The dangers of working at height
The obvious health risk of working at height is that should you lose your balance and fall, there is a chance you will sustain serious injuries. This is not just true of working at a great height on scaffolding or perhaps using a large cherry picker, but also of falls from lower heights, sometimes of just a metre or two. The most serious injuries a person can suffer when falling from height are head injuries. Many people working in the construction industry have suffered life-changing and fatal head injuries when falling from a roof, scaffold tower, mobile elevating work platform (MEWP) or similar.

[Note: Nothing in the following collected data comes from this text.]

First-principles data

| Compound | Theory | Result |
|---|---|---|
| I-42d CuInS2(101) on I-42d SiO2(110) | r2SCAN+rVV10 with HSE06 band edges | valence band lineup (CuInS$_2$ measured from SiO$_2$) 3.40 eV; conduction band lineup (CuInS$_2$ measured from SiO$_2$) -3.24 eV |
| Li$_3$NbO$_4$(110) on top of LaYO$_3$(100) | r2SCAN+rVV10 with HSE06 band edges | valence band lineup (Li$_3$NbO$_4$ measured from LaYO$_3$) -1.03 eV; conduction band lineup (Li$_3$NbO$_4$ measured from LaYO$_3$) -1.90 eV |
| CdZnTe$_2$(100) [zincblende (110)] on top of AlAs(110) | r2SCAN+rVV10 with HSE06 band edges | valence band lineup (CdZnTe$_2$ measured from AlAs) 0.37 eV; conduction band lineup (CdZnTe$_2$ measured from AlAs) -0.08 eV |
| R-3c Al6Ge5(11-20) on R-3m YOF(0001) | r2SCAN+rVV10 with HSE06 band edges | valence band lineup (Al$_6$Ge$_5$ measured from YOF) 4.48 eV; conduction band lineup (Al$_6$Ge$_5$ measured from YOF) -1.37 eV |
| Cmcm InPO4(010) on P-3m1 CaMg2N2(10-11) | r2SCAN+rVV10 with HSE06 band edges | valence band lineup (InPO$_4$ measured from CaMg$_2$N$_2$) -2.59 eV; conduction band lineup (InPO$_4$ measured from CaMg$_2$N$_2$) -1.37 eV |
| AlAsO$_4$(01$\bar{1}$2) on top of rhombohedral Al$_2$O$_3$(01$\bar{1}$2) | r2SCAN+rVV10 with HSE06 band edges | valence band lineup (AlAsO$_4$ measured from Al$_2$O$_3$) -0.48 eV; conduction band lineup (AlAsO$_4$ measured from Al$_2$O$_3$) -2.45 eV |
| Fm-3m HfO2(111) on I41/a HfGeO4(112) | r2SCAN+rVV10 with HSE06 band edges | valence band lineup (HfO$_2$ measured from HfGeO$_4$) 0.32 eV; conduction band lineup (HfO$_2$ measured from HfGeO$_4$) -0.49 eV |
| CuInTe$_2$(103) on top of Ba$_3$Nb$_2$O$_8$(01$\bar{1}$5) | r2SCAN+rVV10 with HSE06 band edges | valence band lineup (CuInTe$_2$ measured from Ba$_3$Nb$_2$O$_8$) 3.61 eV; conduction band lineup (CuInTe$_2$ measured from Ba$_3$Nb$_2$O$_8$) -1.75 eV |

With such professions being largely male dominated, there is often a degree of bravado among work colleagues and the idea of abiding by health and safety procedures is almost look down upon at times. This has unfortunately led to many unnecessary accidents and injuries, but over the last few years work at height training and similar courses have been adopted more and more, and actually saved many lives.
Training is essential
One of the most remarkable things about a company or individual undertaking health and safety training to make them safer at work, is that this training may only take a few hours, while the benefits can last an entire career. Many courses only take an hour or two or perhaps half a day, whereas a full day’s training or longer courses can be an absolutely invaluable resource.
There are specific courses to train people who work with powered access platforms such as scissor lift training, and other courses dealing with scaffold towers and general working at height. Even the most experienced of construction workers or warehouse operatives stand to benefit from a professionally delivered and accredited training course. Many employers now make it standard practice to train new employees from day one, in order to promote health and safety at work.

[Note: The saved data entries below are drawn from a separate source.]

First-principles data

Calculations on the (11-20) surface of Ca2RhAl in R3m (6.3 Å film) with MVS (remark: doubtful) yield a density of states within about 0.2 eV of the Fermi level of 0.783 states/eV per atom.
Calculations on the (001) surface of YAu2 in I4/mmm (4.5 Å film) with HSEsol yield a density of states within about 0.2 eV of the Fermi level of 0.553 states/eV per atom.
With HSE, we obtain for the (100) surface of TlCuF3 in I4/mcm (11.9 Å film) (remark: doubtful: it includes the strain energy of another functional's geometry) a surface energy of 0.17 J/m2.
With LDA (VWN), we obtain for Y₄Sb₃Bi in Pm3̄m a calculated band gap of 0.00 eV.
With r²SCAN, we obtain for Ti incorporated on the vanadium sublattice in a sheet of CdV₂Br₆ (1/10 substitution) a calculated widest gap near the Fermi level of 1.160 eV and a calculated gap between filled and empty levels of 1.160 eV.
With N12, we obtain for a (101)-oriented film of ZnAg₄Ca₅ (film thickness ~7 Å, {510}-oriented with respect to the parent cubic axes, Li in place of the outermost Ag) (remark: doubtful: the run may have ended in a false, metastable or unconverged electronic or spin state) a work function of 2.70 eV.
Calculations on NiFe₂Mn in P6̄m2 with PET-OMat-S (machine-learned potential) yield a lowest optical phonon at the zone centre (negative if imaginary) of 122.4 cm⁻¹.
Calculations on Pd₃Co₄Fe₃ in P3m1 with r²SCAN (remark: doubtful: it includes the strain energy of another functional's geometry) yield a formation energy of 0.08 eV/atom.
With SG4, we obtain for Sr3PdAl3Ge2 in P-62m a density of states within about 0.4 eV of the Fermi level of 0.421 states/eV per atom.
With vdW-DF-C09, we obtain for C incorporated on the N sublattice (site 2 of 4) in In₂NP in P3m1 (1/12 substitution) (remark: doubtful) a net spin moment of the cell of 0.315 μB and a largest spin moment on one atom of 0.059 μB.
Calculations on a 2D form of NbSe₂IBr in P1̄ (layer number N = 1) with HSE06+D3(BJ) yield a calculated band gap of 1.99 eV.
With GGA-PBEsol, we obtain for neutral interstitial O in Ni₂PdCo in I4̄m2 (calculated in a cell of 32 atoms) a density of states within about 0.4 eV of the Fermi level of 1.265 states/eV per atom, a spin polarisation near the Fermi level of -63.00 % and a largest spin moment on one atom of 1.861 μB.
Calculations on the (100) surface of Zr2RuGe2 in P4/mbm (9.7 Å film) with HSE yield a work function of 4.00 eV.
Calculations on rutile MgF₂ in P4₂/mnm with PET-OMat-S+D3(BJ) (machine-learned potential) yield a volume of 11.1 Å³/atom. Experimentally, it has a volume of 10.88 Å³/atom (diffraction).
With r2SCAN+rVV10, we obtain for a neutral N vacancy (next to 1 Cr, 1 Ti and 4 Zr) in CrTi₂Zr₂N₅ in I4/mmm (pure-element reservoirs, 50-atom supercell) a formation energy of 3.31 eV.
Calculations on Ga₂Co in P2₁/m with HSE yield a density of states within about 0.4 eV of the Fermi level of 0.224 states/eV per atom.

Such courses have no doubt saved lives.
Health and safety is not a hindrance
So if you have ever rolled your eyes tutted at the mention of health and safety, perhaps think of the repercussions of taking a fall from height, or seeing one of your colleagues suffering such a mishap. If you regularly work off the ground it is about the most sensible thing you can do to make sure you are safeguarding your health and your life as much as possible, as well as those around you.
Indeed, even having one just person in the workplace who has undertaken a training course is far better than none. Knowing how to safely use equipment such as cherry pickers, scissors lifts, mobile access platforms, scaffold towers, as well as the safety equipment that comes with them such as harnesses and guardrails, is about as important as it gets.
If you are an employer or an individual working in a dangerous profession, the best place to start is to look for a training company offering courses accredited by PASMA and IPAF. These are the best courses available and put together by people who really know what they’re talking about. Courses are often available all over the country with a great degree of flexibility regarding locations and dates. There really is no excuse not to undertake proper health and safety training.